* _REQUIRED WORK_
- 1) According to the message on CRC kconfig options, how large a table does a slice-by-8 CRC32 use?
- 2) For each statement, say whether it agrees with the message on CRC kconfig options, answering yes or no and quoting the deciding words exactly. (a) The option CONFIG_CRC32 is rarely built into a kernel. (b) Omitting the code should be conditional on CONFIG_EXPERT. (c) Bit-by-bit is the most useful of the generic implementations.

* _EXERCISE PASSAGE_
════════════════

Yes, I agree, and the kconfig options are already on my list of things to clean
up.  Thanks for giving your thoughts on how to do it.  To be clarify, this
initial set of changes removed the existing arch-specific CRC32 and CRC-T10DIF
options (on x86 that was CRYPTO_CRC32C_INTEL, CRYPTO_CRC32_PCLMUL, and
CRYPTO_CRCT10DIF_PCLMUL) and added the equivalent functionality to two choices
in lib, one of which already existed.  So for now the changes to the options
were just meant to consolidate them, not add to or remove from them per se.

I do think that to support kernel size minimization efforts we should continue
to allow omitting the arch-specific CRC code.  One of the CRC options, usually
CONFIG_CRC32, gets built into almost every kernel.  Some options already group
together multiple CRC variants (e.g. there are three different CRC32's), and
each can need multiple implementations targeting different instruction set
extensions (e.g. both PCLMULQDQ and VPCLMULQDQ on x86).  So it does add up.

But it makes sense to make the code be included by default, and make the choice
to omit it be conditional on CONFIG_EXPERT.

I'm also thinking of just doing a single option that affects all enabled CRC
variants, e.g. CRC_OPTIMIZATIONS instead of both CRC32_OPTIMIZATIONS and
CRC_T10DIF_OPTIMIZATIONS.  Let me know if you think that would be reasonable.

As you probably noticed, the other problem is that CRC32 has 4 generic
implementations: bit-by-bit, and slice by 1, 4, or 8 bytes.

Bit-by-bit is useless.  Slice by 4 and slice by 8 are too similar to have both.

It's not straightforward to choose between slice by 1 and slice by 4/8, though.
When benchmarking slice-by-n, a higher n will always be faster in
microbenchmarks (up to about n=16), but the required table size also increases
accordingly.  E.g., a slice-by-1 CRC32 uses a 1024-byte table, while slice-by-8
uses a 8192-byte table.  This table is accessed randomly, which is really bad on
the dcache, and can be really bad for performance in real world scenarios where
the system is bottlenecked on memory.

I'm tentatively planning to just say that slice-by-4 is a good enough compromise
and have that be the only generic CRC32 implementation.

But I need to try an interleaved implementation too, since it's possible that
could give the best of both worlds.

- Eric
Eric Biggers Jan. 23, 2025, 7:46 a.m. UTC | #4
On Wed, Jan 22, 2025 at 09:16:33PM -0800, Eric Biggers wrote:
> As you probably noticed, the other problem is that CRC32 has 4 generic
> implementations: bit-by-bit, and slice by 1, 4, or 8 bytes.
> 
> Bit-by-bit is useless.  Slice by 4 and slice by 8 are too similar to have both.
> 
> It's not straightforward to choose between slice by 1 and slice by 4/8, though.

════════════════

* _RECORD EXCERPTS_

Relaxed structures: BaAg2SiSe2Te2

In BaAg2SiSe2Te2, one Se atom in 8 was replaced by Cl, As or Bi. All runs used one cell of 32 atoms, in which the atoms and the lattice relaxed.

BaAg2SiSe2Te2 (C2), relaxed in r2SCAN:
{"group": "C2", "cell": {"a": 10.164, "b": 8.555, "c": 7.279, "beta": 131.9}, "sites": [["Ag", "2a", 0, 0.0053, 0], ["Ag", "2a", 0, 0.3584, 0], ["Ba", "2b", 0, 0.6682, 0.5], ["Se", "4c", 0.1774, 0.0029, 0.4817], ["Si", "2b", 0, 0.1502, 0.5], ["Te", "4c", 0.1977, 0.3202, 0.8812]]}

BaAg2SiSe2Te2 (C2), relaxed in PBEsol:
{"group": "C2", "cell": {"a": 9.942, "b": 8.391, "c": 7.201, "beta": 132.47}, "sites": [["Ag", "2a", 0, 0.0161, 0], ["Ag", "2a", 0, 0.3659, 0], ["Ba", "2b", 0, 0.6637, 0.5], ["Se", "4c", 0.1826, 0.9966, 0.4842], ["Si", "2b", 0, 0.1486, 0.5], ["Te", "4c", 0.2053, 0.3205, 0.8899]]}

Cl substituting for Se in BaAg2SiSe2Te2 (C2), 1 in 8, relaxed in r2SCAN:
32
Lattice="-10.1094 -0.1015 0.0682 -0.2934 0.0075 -10.9394 4.8224 -8.4468 -5.493" pbc="T T T"
Ba -2.904 -7.036 -13.66
Si 1.955 -7.162 -13.64
Se -4.784 -4.239 -13.539
Te 2.34 -5.728 -11.586
Te -2.812 -1.524 -11.508
Ag -5.498 -1.177 -11.058
Ag -0.366 -8.409 -10.938
Ag -5.298 -4.16 -10.903
Ag -0.186 -5.398 -10.69
Te -2.84 -5.775 -10.29
Te -8.076 -1.524 -10.219
Se -5.986 -4.306 -8.291
Se -4.689 -8.464 -8.23
Si -2.769 -7.234 -8.22
Ba 2.217 -7.047 -8.214
Si -7.874 -3.016 -8.151
Cl -1.093 -0.036 -8.174
Se 0.351 -4.2 -8.084
Ba -2.837 -2.9 -8.142
Se -4.681 -0.072 -8.096
Te -2.651 -5.832 -6.105
Te -7.699 -1.541 -6.098
Ag -5.308 -5.606 -5.716
Ag -0.2 -4.23 -5.423
Ag -0.07 -1.279 -5.159
Te 2.313 -5.782 -4.829
Te -2.725 -1.553 -4.779
Se -0.693 -4.243 -2.777
Se -5.726 -0.083 -2.793
Si -2.593 -2.987 -2.681
Ba -7.637 -2.893 -2.682
Ag -0.062 -0.055 -0.228

Cl substituting for Se in BaAg2SiSe2Te2 (C2), 1 in 8, relaxed in PBEsol:
32
Lattice="-9.8799 -0.1489 0.0538 -0.3014 0.0319 -10.7767 4.6642 -8.2447 -5.3846" pbc="T T T"
Se -0.952 -4.21 -13.471
Si 1.862 -7.027 -13.396
Ba -2.93 -6.948 -13.442
Te 2.273 -5.573 -11.349
Te -2.84 -1.509 -11.302
Ag -5.526 -1.124 -10.96
Ag -0.352 -8.158 -10.818
Ag -5.136 -4.012 -10.848
Ag -0.204 -5.257 -10.38
Te -2.846 -5.706 -10.155
Te -8.082 -1.487 -10.136
Se -5.866 -4.272 -8.296
Ba 2.101 -6.923 -8.092
Si -7.736 -2.94 -8.068
Se -4.629 -0.147 -8.054
Si -2.744 -7.11 -8.046
Ba -2.798 -2.897 -8.03
Cl -1.031 -0.125 -7.96
Se -4.655 -8.365 -7.905
Se 0.293 -4.124 -7.876
Te -2.543 -5.71 -5.951
Te -7.46 -1.553 -5.971
Ag -5.184 -5.228 -5.874
Ag 4.303 -7.902 -5.483
Ag -0.171 -4.09 -5.264
Ag 0.016 -1.174 -4.914
Te 2.347 -5.702 -4.786
Te -2.632 -1.542 -4.764
Se -5.565 -0.19 -2.822
Se -4.439 -4.231 -2.662
Si -2.544 -2.957 -2.658
Ba -7.472 -2.923 -2.633

As substituting for Se in BaAg2SiSe2Te2 (C2), 1 in 8, relaxed in r2SCAN:
32
Lattice="-10.2258 0.127 -0.1419 -0.5237 0.0398 -10.8216 4.9572 -8.5834 -5.3127" pbc="T T T"
As 3.979 -8.29 -13.733
Si 1.94 -7.195 -13.589
Ba -2.924 -7.009 -13.511
Se -5.014 -4.072 -13.427
Te 2.104 -5.779 -11.487
Te -3.034 -1.432 -11.508
Ag -5.619 -4.094 -10.873
Ag -0.521 -0.204 -10.897
Ag -5.537 -1.073 -10.594
Ag -0.386 -5.491 -10.515
Te -8.201 -1.379 -10.309
Te -3.057 -5.735 -10.181
Se -6.143 -4.058 -8.317
Se -0.958 -8.384 -8.157
Si -8.053 -2.824 -8.237
Ba -2.921 -2.75 -8.167
Si -2.892 -7.172 -8.102
Ba 2.307 -7.057 -8.086
Se -4.869 0.055 -8.053
Se 0.286 -4.235 -8.035
Te -8.004 -1.394 -6.159
Ag -0.442 -0.888 -6.156
Te -2.873 -5.645 -6.085
Ag -0.271 -4.637 -5.421
Ag -5.42 0.031 -5.432
Te 2.326 -5.731 -4.792
Te -2.794 -1.397 -4.841
Ag -5.114 -5.998 -4.529
Ba -7.74 -2.696 -2.852
Se -0.697 -4.133 -2.823
Si -2.574 -2.88 -2.809
Se -9.701 0.097 -2.777

As substituting for Se in BaAg2SiSe2Te2 (C2), 1 in 8, relaxed in PBEsol:
32
Lattice="-10.0721 0.1148 -0.1253 -0.5003 0.0277 -10.6748 4.8827 -8.3905 -5.2566" pbc="T T T"
As 3.966 -8.145 -13.592
Si 1.926 -7.045 -13.443
Ba -2.867 -6.877 -13.371
Se -4.942 -4.036 -13.222
Te 2.111 -5.651 -11.327
Te -2.981 -1.386 -11.337
Ag -0.489 -0.214 -10.797
Ag -5.509 -4.02 -10.697
Ag -0.339 -5.366 -10.317
Ag -5.413 -1.086 -10.303
Te -8.07 -1.36 -10.206
Te -2.998 -5.617 -10.102
Se -6.004 -4.014 -8.178
Si -7.912 -2.766 -8.116
Ba -2.853 -2.713 -8.099
Se -0.909 -8.225 -8.012
Si -2.854 -7.017 -8
Ba 2.278 -6.921 -8.008
Se 0.261 -4.163 -7.909
Se -4.808 0.009 -7.888
Ag -0.436 -0.973 -6.108
Te -2.859 -5.484 -5.993
Te -7.859 -1.346 -6.037
Ag -0.311 -4.356 -5.342
Ag -5.353 0.071 -5.307
Te 2.261 -5.577 -4.789
Te -2.778 -1.369 -4.828
Ag -5.081 -5.845 -4.467
Se -0.641 -4.064 -2.769
Si -2.531 -2.819 -2.782
Ba -7.586 -2.665 -2.812
Se -9.581 0.035 -2.773

Bi substituting for Se in BaAg2SiSe2Te2 (C2), 1 in 8, relaxed in r2SCAN:
32
Lattice="-10.3081 0.0938 -0.0715 -0.4514 0.0356 -10.8372 5.0072 -8.6012 -5.357" pbc="T T T"
Bi 4.226 -8.555 -13.616
Si 1.975 -7.208 -13.592
Ba -2.756 -6.943 -13.583
Se -4.96 -4.153 -13.423
Te 2.096 -5.744 -11.514
Te -2.967 -1.409 -11.486
Ag -5.665 -4.161 -10.886
Ag -0.397 -8.446 -10.763
Ag -0.395 -5.403 -10.567
Ag -5.479 -1.105 -10.567
Te -8.153 -1.424 -10.325
Te -3.049 -5.744 -10.219
Se -6.191 -4.133 -8.32
Se -0.937 -8.415 -8.194
Si -2.875 -7.205 -8.161
Si -8.085 -2.879 -8.242
Ba 2.333 -7.073 -8.117
Se 0.323 -4.233 -8.05
Ba -3.006 -2.844 -8.134
Se -4.893 0.058 -8.018
Te -7.941 -1.411 -6.192
Te -2.877 -5.736 -6.094
Ag -0.265 -1.269 -5.555
Ag -0.279 -4.365 -5.446
Te 2.315 -5.762 -4.808
Te -2.857 -1.429 -4.812
Ag -5.203 -6.078 -4.605
Ba -7.745 -2.726 -2.854
Se -9.732 0.072 -2.855
Se -0.697 -4.049 -2.847
Si -2.645 -2.877 -2.75
Ag 0.102 -0.28 -0.211

Bi substituting for Se in BaAg2SiSe2Te2 (C2), 1 in 8, relaxed in PBEsol:
32
Lattice="-10.1095 0.0937 -0.0012 -0.37 0.0434 -10.6534 4.9483 -8.4306 -5.2945" pbc="T T T"
Si 2.07 -7.076 -13.405
Ba -2.534 -6.803 -13.403
Se -4.785 -4.113 -13.122
Te 2.14 -5.608 -11.326
Te -2.819 -1.324 -11.249
Ag -5.53 -4.027 -10.627
Ag -0.344 -8.214 -10.533
Ag -0.338 -5.256 -10.406
Ag -5.278 -1.082 -10.256
Te -7.929 -1.403 -10.164
Te -2.97 -5.641 -10.104
Se -5.978 -4.062 -8.086
Si -7.88 -2.811 -8.054
Bi -0.624 0.012 -8.091
Se -0.825 -8.255 -7.989
Si -2.77 -7.052 -8.019
Ba 2.359 -6.948 -8.034
Ba -2.837 -2.806 -8.034
Se 0.334 -4.183 -7.92
Se -4.724 -0.007 -7.806
Te -2.849 -5.574 -5.964
Te -7.741 -1.312 -6.031
Ag -0.317 -4.261 -5.355
Ag -0.221 -1.256 -5.35
Te 2.248 -5.643 -4.801
Te -2.83 -1.415 -4.776
Ag -5.108 -5.934 -4.409
Se -0.604 -3.954 -2.773
Ba -7.533 -2.687 -2.795
Se -9.563 0.031 -2.78
Si -2.576 -2.806 -2.686
Ag 0.125 -0.229 -0.227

════════════════

* _EXERCISE RESPONSES_
- 1) 8192 bytes.

- 2) (a) No: "gets built into almost every kernel". (b) Yes: "to omit it be conditional on CONFIG_EXPERT". (c) No: "Bit-by-bit is useless."